The warning and willing actually begin just before our passage, in Acts 20:22.
You might remember from last week that Paul met with the elders from the church in Ephesus, and he urged them to “pay careful attention” to themselves and “to all the flock” or “church of God” (v28).
But Paul’s commission of those men to faithful pastoral ministry was spurred on by Paul’s understanding that he was “constrained by the Spirit” to “go to Jerusalem” (v22).
And the Holy Spirit “testified” to Paul that he was sure to face “imprisonment and afflictions” (v23).

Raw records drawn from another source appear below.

Simulation summary

monoclinic Co6 Ga4 Mn1 V1 (C2/m, #12) was studied in SevenNet-0 (machine-learned potential), where its average volume per atom equals 11.9 A^3/atom.
orthorhombic Pt1 Ru1 Si2 Zr2 (Pmn2₁, #31) was studied in DFT-PBEsol, where its average volume per atom equals 15.9 A^3/atom.
TiSi3O8 (Pmmm) was studied in mBJ, where its calculated Eg equals 2.13 eV.
In experiments on unstrained Au3Cu (Pm-3m), the volume is 17.07 Å³/atom (diffraction). Within DFT-r2SCAN, L12 Au₃Cu (-1% isotropic strain within the (110) plane) is found to have an average volume per atom of 16.0 A^3/atom.
Within rev-vdW-DF2, hexagonal Cu2 Mg3 Sr1 (P6/mmm, #191) (fixed SrMg₃Ag₂ cell) is found to have a DOS within ~0.2 eV of EF of 0.521 states/eV per atom.
Al4RhNi (I422) was studied in DFT-r2SCAN, where its calculated Eg equals 0.00 eV.
Within DFT (LDA), monoclinic Ca6 O2 Se3 (C2/m, #12) (+1% isotropic strain within the (001) plane) is found to have a calculated Eg of 0.00 eV.
HfSnO4 (P-421m) was studied in DFT-PBEsol, where its average volume per atom equals 12.4 A^3/atom.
Calculated properties

| compound | symmetry | system | functional | remark | result | experiment |
|---|---|---|---|---|---|---|
| stannite-type InZn2CuSe4 | - | - | r²SCAN+rVV10 | - | m*_DOS,e 0.09 m_0; hole density-of-states effective mass 1.71 m_0; minimum interband spacing to the next-higher band over near-edge electron states 1.66 eV; electron effective mass in the lightest direction 0.09 m_0; largest principal value of the conduction-band effective mass tensor 0.11 m_0; energy of the lowest opposite-spin conduction state above the conduction band minimum 0.00 eV | - |
| Sc15VC8 | P3m1 | - | r2SCAN | - | density ρ 3.25 g/cc; signed distance to the hull of all other phases (positive above) 49 meV per atom; cohesive energy (E_coh) 5.78 eV per atom; DOS(E_F) 0.45 per eV per atom | - |
| Ca3Cu3Ga8 | Immm | - | r2SCAN | - | formation energy from the elements -0.42 eV per atom | - |
| SnZnCu2Te2Se2 | C2 | - | HSE06 | - | computed smallest direct band-gap energy E_g,dir 0.60 eV | - |
| Pd5Mg4Sb4 | P-43m | - | r²SCAN+rVV10 | - | density ρ 7.33 g/cc; signed distance to the hull of all other phases (positive above) 13 meV per atom; cohesive energy (E_coh) 3.76 eV per atom; DOS(E_F) 0.36 per eV per atom | - |
| SnAgCu2 | Fm-3m | - | r2SCAN | - | net magnetic moment μ 0.00 μ_B/atom | - |
| V3GeC | Cmcm | - | PBEsol | - | cell volume per atom 11.7 A^3/atom | - |
| Re2Al | I4/mmm | (103) surface | r2SCAN | - | surface energy γ 2.93 J/m2 | - |
| HgLa3 | P63/mmc | - | PBEsol | - | incompressibility 44 GPa | - |
| L10 GaTi (211) | P4/mmm | - | LDA | - | WF 4.29 eV | - |
| SnIn2CdAs4 | I-42m | - | r²SCAN+rVV10 | - | γ (most stable face and termination) 0.68 J/m2 | - |
| Pd2YSr | P4/mmm | - | r²SCAN+rVV10 | - | cell volume per atom 23.1 A^3/atom | - |
| YNiSn | Pnma | - | r2SCAN | - | incompressibility 97 GPa | - |
| TiTa3O6 | R-3 | - | r²SCAN+rVV10 | no self-trapped carrier was found | E_ST (electron) 0.00 eV | - |
| SnSrO2 | Pmmn | - | rev-vdW-DF2 | - | computed smallest direct band-gap energy E_g,dir 1.27 eV | - |
| Ir7W | Fm-3m | - | r2SCAN | - | formation energy from the elements -0.15 eV per atom | - |
| BiDyTe | P4/nmm | - | r²SCAN+rVV10 | - | elastic shear modulus 36 GPa; elastic modulus 91 GPa | - |
| PtAgTeO6 | C2/c | - | r2SCAN | - | elastic shear modulus 41 GPa; elastic modulus 110 GPa | - |
| Nb2S | P4/nmm | - | r2SCAN | - | incompressibility 74 GPa | - |
| Lu2O2S | P-3m1 | - | G0W0 from r²SCAN | - | computed fundamental band gap from G₀W₀ 4.79 eV | optical gap 4.48 eV (at an unstated temperature, by diffuse reflectance, on a powder) |
| V16Ni4CdCu3O48 | C2 | - | HSE06 | - | density ρ 3.64 g/cc; signed distance to the hull of all other phases (positive above) 6 meV per atom | - |
| Mg3TeO6 | R-3 | - | r²SCAN+rVV10 | - | cell volume per atom 10.9 A^3/atom | - |
| ZrPbO4 | P2/c | - | r2SCAN | - | hole self-trapping energy 0.498 eV; energy of the self-trapped hole level above the valence band maximum 1.43 eV | - |
| Mg3TiNi2 | Fd-3m | (311) surface, no spin | r2SCAN | - | surface energy γ 1.61 J/m2 | - |
| CoAgS2 | R-3m | - | r2SCAN | - | density ρ 5.59 g/cc; cohesive energy (E_coh) 3.78 eV per atom | - |
| Zn11Mn3 | Cmmm | - | r2SCAN | - | formation energy from the elements -0.09 eV per atom | - |
| cubic lithium zinc antimonide | - | - | r2SCAN | - | lowest antisite pair formation energy 0.75 eV | - |
| RuSi15N32 (0001) | R-3 | - | r2SCAN | - | surface energy γ 3.44 J/m2 | - |
| SnRh3Mg3 | R-3m | - | r2SCAN | - | incompressibility 120 GPa | - |
| MoTi2Ge6 (110) | C222 | - | r2SCAN | - | surface energy γ 1.49 J/m2 | - |
| Hf4CaN6 | Cmcm | - | HSE06 | - | computed band gap E_g 1.60 eV | - |
| Sm2Te5 | Cmcm | - | r²SCAN+rVV10 | - | density ρ 7.34 g/cc; signed distance to the hull of all other phases (positive above) 1 meV per atom; DOS(E_F) 0.16 per eV per atom | - |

First-principles data

compound & space group & method & result \\
\hline
La4 N2 Se3 & No. 12 & r²SCAN+rVV10 & field gradient Vzz (N) -1.50 ×10²¹ V/m²; field gradient's asymmetry (N) 0.42; quadrupole coupling size (N) 0.742 MHz; highest NQR line (N) 0.634 MHz \\
intermetallic LaY$_{2}$Pt$_{9}$ & No. 166 & DFT (r2SCAN) & colour CIELAB (L*) 83; colour CIELAB (a*) -1; colour CIELAB (b*) 3; colour CIELAB (C*) 3 \\
intermetallic Ta$_{5}$Mo$_{4}$Pd & No. 123 & DFT (r2SCAN) & volume 16.7 Å³ per atom \\
FrMn(HSO$_{4}$)(SO$_{4}$)·2H$_{2}$O & No. 1 & r²SCAN+U & field gradient Vzz (Fr) 13.3 ×10²¹ V/m²; field gradient's asymmetry (Fr) 0.96; field gradient Vzz (Mn) 1.24 ×10²¹ V/m²; field gradient's asymmetry (Mn) 0.47; quadrupole coupling size (Mn) 9.91 MHz; highest NQR line (Mn) 2.86 MHz \\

| Compound | Symmetry | Case | lab value | Method | Remark | Incompressibility [GPa] |
|---|---|---|---|---|---|---|
| MnNiS2O8 | P-3m1 | - | - | HSE12s | - | 103 |
| Zr3InN | Pm-3m | - | - | PET-OMAD-S (machine-learned potential) | - | 133 |
| Pt5CuSi | P4/mmm | - | - | r2SCAN | - | 231 |
| Pd2TeSe6 | P-31m | - | - | HSE06 | - | 44 |
| Ta3WFe2 | P4/mmm | - | - | MACE-MPA-0 (machine-learned potential) | - | 237 |
| Al2GeS | I-42d | - | - | MACE-MPA-0 (machine-learned potential) | - | 71 |
| Mg2Sn4Se5Te | P3m1 | - | - | PET-OMAD-S (machine-learned potential) | - | 51 |
| ZnTe | R-3m | - | ZnTe (F-43m): bulk modulus = 51 GPa | PET-OMAD-S+D3(BJ) (machine-learned potential) | - | 35 |
| AuPd4In | Cmmm | - | - | HSEsol | - | 175 |
| Ag2B2S2TeSe | C2 | - | - | MACE-MPA-0 (machine-learned potential) | doubtful: it relaxed to a cell whose proportions differ from the given one's by over 8% | 56 |
| SrCaNI | P-3m1 | - | - | HSE06 | - | 51 |
| MgCdS2 | P4/mmm | - | - | HSE06 | - | 81 |
| Pt3Cu3Ga2 | Pmmm | on the lattice of Ag3Cu3Ga2 | - | HSE06 | - | 107 |
| LiMgPdSn-type CrFeCoGe | - | - | - | MACE-MPA-0 (machine-learned potential) | - | 182 |
| CrIr2Ni9 | P4/mmm | on the lattice of CrFe2Ni9 | - | SevenNet-l3i5 (machine-learned potential) | - | 277 |
| Hf3MoCo2Ge3 | Amm2 | - | - | PBEsol | - | 186 |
Calculated properties

Pb₂Cd₃ZnSe₆ (space group No. 123), at 1 GPa | DFT-r2SCAN | average DOS within approximately ±0.4 eV of the Fermi level: 0.118 states/eV per atom
HgBi₂ (space group No. 69) | DFT-PBEsol | average DOS within approximately ±0.4 eV of the Fermi level: 0.419 states/eV per atom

DFT results

- HfZrNb2N4 (space group Pmm2, no. 25): DFT-PBE (remark: doubtful: it includes the strain energy of another functional's geometry) alloy formation enthalpy from the P3m1 parent compounds ZrNbN2 and HfNbN2 0.537 meV/atom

First-principles data

farringtonite-type MgCo2(PO4)2 by r2SCAN+U → electron mass 24° off the [101] direction 34 mₑ
Sr2Ag2IrO6 (C2/m) by r²SCAN → electron effective mass me* at 20° from c 6.9 mₑ, electron mass parallel to the b-axis 8.2 mₑ, effective mass of electrons at an angle of 20° to the normal of the (100) plane 8.4 mₑ
Li6FeO4 (P42/nmc, No. 137) by r2SCAN+U → conduction-band effective mass parallel to the ab plane 0.65 mₑ, electron effective mass along [001] 0.63 mₑ
RbLiAgBr3 (P21/m) by r2SCAN+rVV10 → electron mass parallel to the b-axis 0.36 mₑ, electron effective mass along the a axis 0.44 mₑ, electron effective mass perpendicular to the ab plane 0.48 mₑ
slawsonite (SrAl2Si2O8) by r²SCAN → electron effective mass at 7° from the normal to the ab plane 0.46 mₑ, effective electron mass m*e (⊥ to that direction) 0.48 mₑ
V2IBr5 (P1, No. 1) by r2SCAN+U+rVV10 → effective mass of electrons at an angle of 3° to the crystallographic b axis 23 mₑ
Ba8Hf3Sb4O24 (I4/mmm, No. 139) by r²SCAN → conduction-band effective mass parallel to the ab plane 0.47 mₑ, electron effective mass along [001] 1.3 mₑ
Ba2CeNbO6 (I4/m, No. 87) by r2SCAN+U → conduction-band effective mass parallel to the ab plane 1.2 mₑ, electron effective mass along [001] 0.57 mₑ
KNaMoBr6 (P-31c) by r2SCAN+U+rVV10 → conduction-band effective mass parallel to the ab plane 1.8 mₑ, electron effective mass along [001] 1.6 mₑ
C5H6N2OS (P21/c, No. 14) by r2SCAN+rVV10 → electron effective mass me* at 7° from c 1.9 mₑ, electron mass parallel to the b-axis 4.5 mₑ, effective mass of electrons at an angle of 7° to the normal of the (100) plane 10 mₑ
Rb2WBr2F4 (I4/mmm, No. 139) by r2SCAN+U+rVV10 → conduction-band effective mass parallel to the ab plane 20 mₑ
Na2TlHoBr6 (R3, No. 146) by r2SCAN+rVV10 → conduction-band effective mass parallel to the ab plane 2.3 mₑ, electron effective mass along [001] 2.8 mₑ
KPH2S2 (C2/c, No. 15) by r²SCAN → conduction-band effective mass at 2° from the a axis 0.59 mₑ, electron mass parallel to the b-axis 0.65 mₑ, electron effective mass at 2° from the normal to the ab plane 3.2 mₑ
K2SrCl4 (Pbam) by r2SCAN+rVV10 → electron effective mass along [001] 0.45 mₑ, electron effective mass along the a axis 0.49 mₑ, electron mass parallel to the b-axis 0.52 mₑ
Cs3Ca2Br4Cl3 (Immm, No. 71) by r2SCAN+rVV10 → electron mass parallel to the b-axis 0.39 mₑ, electron effective mass along the a axis 0.40 mₑ, electron effective mass along [001] 0.50 mₑ
AgCu3O4 (P42/m, No. 84) by r²SCAN → conduction-band effective mass parallel to the ab plane 6.9 mₑ, electron effective mass along [001] 0.86 mₑ
Ca3PBr3 (P21/m, No. 11) by r2SCAN+rVV10 → electron mass parallel to the b-axis 0.34 mₑ, electron effective mass along the a axis 0.39 mₑ, electron effective mass perpendicular to the ab plane 18 mₑ
Tl2ZrI2Cl4 (C2/m) by r2SCAN+rVV10 → effective mass of electrons at an angle of 4° to the normal of the (100) plane 1.2 mₑ, electron mass parallel to the b-axis 3.1 mₑ, electron effective mass me* at 4° from c 3.7 mₑ
LiTlNpBr5 (C2/c, No. 15) by r2SCAN+rVV10 → electron effective mass me* at 5° from c 38 mₑ
K2Sm2PaSe6 (C2/m) by r2SCAN+rVV10 → effective mass of electrons at an angle of 3° to the normal of the (100) plane 1.3 mₑ, electron mass parallel to the b-axis 1.4 mₑ, electron effective mass me* at 3° from c 1.6 mₑ
Ba2MgB6O12 (R-3, No. 148) by r²SCAN → conduction-band effective mass parallel to the ab plane 0.67 mₑ, electron effective mass along [001] 0.43 mₑ
Sr3WO6 (C2/m, No. 12) by r²SCAN → electron mass parallel to the b-axis 0.68 mₑ, electron effective mass me* at 10° from c 1.0 mₑ, effective mass of electrons at an angle of 10° to the normal of the (100) plane 3.3 mₑ
RbSrPO4 (Pnma, No. 62) by r²SCAN → electron mass parallel to the b-axis 0.44 mₑ, electron effective mass along [001] 0.46 mₑ, electron effective mass along the a axis 0.48 mₑ
Ba2ScCl7 (P21/c) by r2SCAN+rVV10 → electron effective mass along the a axis 2.4 mₑ, electron mass parallel to the b-axis 8.8 mₑ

{"formula": "ordered SnS1.5Te0.5", "sg": "P1, no. 1", "case": "neutral point defect V_Te (site 2 of 2), 24-atom simulation cell", "xc": "r²SCAN+rVV10", "density of electronic states g(E) within roughly 0.4 eV on either side of the Fermi level [states/eV per atom]": 0.140}
{"formula": "PtNi4Cu4", "sg": "I4/mmm, no. 139", "xc": "HSE06", "computed band gap [eV]": 0.00}
{"formula": "Zr4AlC2Sb", "sg": "P-6m2", "case": "neutral Zr vacancy (site 2 of 2), 32-atom cell", "xc": "r²SCAN", "average displacement of first-nearest-neighbor atoms away from the defect site [Å]": 0.122, "maximum host-atom displacement [Å]": 0.244}
{"formula": "La3CuSiSe7", "sg": "P6_3, no. 173", "xc": "AM05", "computed largest energy gap near the Fermi level [eV]": 1.481, "computed E_gap (HOMO-LUMO) [eV]": 1.481}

DFT results

According to r2SCAN meta-GGA, the manganese iron phosphide MnFe6P4 in No. 187 has a real part of the dielectric constant at a wavelength of 633 nm of 0.13 and an Im(ε) at 633 nm of 22.
According to r2SCAN meta-GGA, TaFe5 in F-43m has a real part of the dielectric constant at a wavelength of 633 nm of -0.59 and an Im(ε) at 633 nm of 32.
According to r2SCAN meta-GGA, the Ca-Mg-In compound Ca3Mg2In2 in No. 71 has a real part of the dielectric constant at a wavelength of 633 nm of -13 and an Im(ε) at 633 nm of 16.
According to r2SCAN meta-GGA, LaMgSn in P63/mmc has a real part of the dielectric constant at a wavelength of 633 nm of 3.9 and an Im(ε) at 633 nm of 21.
According to r2SCAN meta-GGA, the scandium nickel arsenide ScNi4As2 in No. 136 has a real part of the dielectric constant at a wavelength of 633 nm of -1.2 and an Im(ε) at 633 nm of 13.
According to r2SCAN meta-GGA, Zr6BP2 in P-62m has a real part of the dielectric constant at a wavelength of 633 nm of 0.97 and an Im(ε) at 633 nm of 28.
At the r2SCAN meta-GGA level, YSbS in I4/mmm shows a real part of the dielectric constant at a wavelength of 633 nm of 1.7 and an Im(ε) at 633 nm of 5.5.
According to r2SCAN+rVV10, MgBi2 in C2/m has a real part of the dielectric constant at a wavelength of 633 nm of -6.5 and an Im(ε) at 633 nm of 28.
At the r2SCAN meta-GGA level, the Sc-Ni-Al compound ScNiAl5 in No. 123 shows a real part of the dielectric constant at a wavelength of 633 nm of 9.4 and an Im(ε) at 633 nm of 29.
According to r2SCAN meta-GGA, Sr3Pt2Sn3 in C2/m has a real part of the dielectric constant at a wavelength of 633 nm of -3.0 and an Im(ε) at 633 nm of 12.
According to r2SCAN meta-GGA, the calcium platinum silicide CaPtSi2 in No. 63 has a real part of the dielectric constant at a wavelength of 633 nm of 0.15 and an Im(ε) at 633 nm of 14.
According to r2SCAN meta-GGA, MgCa2SbN in No. 123 has a real part of the dielectric constant at a wavelength of 633 nm of 10 and an Im(ε) at 633 nm of 3.3.
According to r2SCAN meta-GGA, the titanium indium boride Ti3InB in No. 221 has a real part of the dielectric constant at a wavelength of 633 nm of 18 and an Im(ε) at 633 nm of 24.
According to r2SCAN meta-GGA, the Co-Ni-Al compound Co2NiAl4 in No. 166 has a real part of the dielectric constant at a wavelength of 633 nm of -4.9 and an Im(ε) at 633 nm of 13.
At the r2SCAN+U level, the barium uranium oxide BaU4O10 in No. 139 shows a real part of the dielectric constant at a wavelength of 633 nm of 4.9 and an Im(ε) at 633 nm of 0.87.
At the r2SCAN meta-GGA level, the lanthanum nickel silicide LaNiSi in No. 14 shows a real part of the dielectric constant at a wavelength of 633 nm of 3.4 and an Im(ε) at 633 nm of 17.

In these two verses, we see (1) that God warned Paul of the suffering that was coming and (2) that Paul’s suffering was according to God’s will… God was in some sense “constraining” or “compelling” Paul to go toward suffering (v22).
The next two warnings and willing show up in our passage, at the end of v4 and in v10-14.
In v4, Luke briefly mentioned that “through” or “by” or “because of” the “Spirit” the “disciples” were “telling Paul not to go to Jerusalem.”
The way the English translation comes across, we might be tempted to think that “the Spirit” was the one moving or compelling “the disciples” to “tell Paul not to go” (v4).
But this would mean that the Spirit of God was in conflict with Himself… saying both that Paul must go, and that Paul must not go… and that doesn’t make sense.
It seems more likely that Luke is saying that “the disciples” had also come to know what “the Spirit” warned about Paul’s visit to Jerusalem and that it was “because of the Spirit’s” revelation or “through the Spirit’s” warning that “the disciples” made their own desires known to Paul, which was that Paul “not… go to Jerusalem” (v4).
In other words, the Spirit warned of suffering, and the disciples wanted Paul to avoid it… but the Holy Spirit intended or willed that Paul go toward the suffering.
This interpretation becomes clearer, I think, in v10-14…
In v10-11, Luke recounts a visible and verbal prophecy from “a prophet named Agabus.”
Luke says that Agabus “took Paul’s belt and bound his own feet and hands and said, ‘Thus says the Holy Spirit, ‘This is how the Jews at Jerusalem will bind the man who owns this belt and deliver him in the hands of the Gentiles’’” (v11).
Then, in v12, Luke includes himself among those who “urged [Paul] not to go up to Jerusalem.”
Can you imagine?! Paul is hanging out at the “house of Philip the evangelist” with the rest of his entourage (v8).
He’s traveled all the way back to this port city just West of Jerusalem in order to be in Jerusalem by Pentecost if possible, and his whole band of traveling missionaries and other disciples he’d pickup up along the way have come along with him.
Then, after breakfast (that’s speculation on my part) Agabus comes in and gives a word from the Lord along with a visual illustration… And then, Luke and everybody else plead with Paul (with tears) to turn around and get as far away from Jerusalem as possible.
But v14 tells us they all came to understand that this warning from the Holy Spirit was not to discourage Paul from going, but rather to prepare him to suffer well according to the “will of the Lord” (v14).
Paul, for his part, reaffirmed his readiness to suffer “for the name of the Lord Jesus” (v13), and when all his friends realized that “he would not be persuaded,” they stopped trying and said, “Let the will of the Lord be done” (v14).
This passage makes it clear that it was indeed the “will of the Lord” for Paul to suffer at the hands of injustice.
Paul’s suffering was not accidental; it was on purpose.
The Jewish leaders and the Gentile officials all had their purpose, and it was malicious.
But so too did God have His purpose for Paul’s suffering… and we can know that because Paul’s suffering was according to God’s plan.
Friends, do you have a category for perceiving that any suffering or affliction is ever God’s will for you?
Suffering was certainly God’s will for Paul, so we cannot deny that it is at least sometimes God’s will for His people to suffer.
But I’m arguing more than that this morning.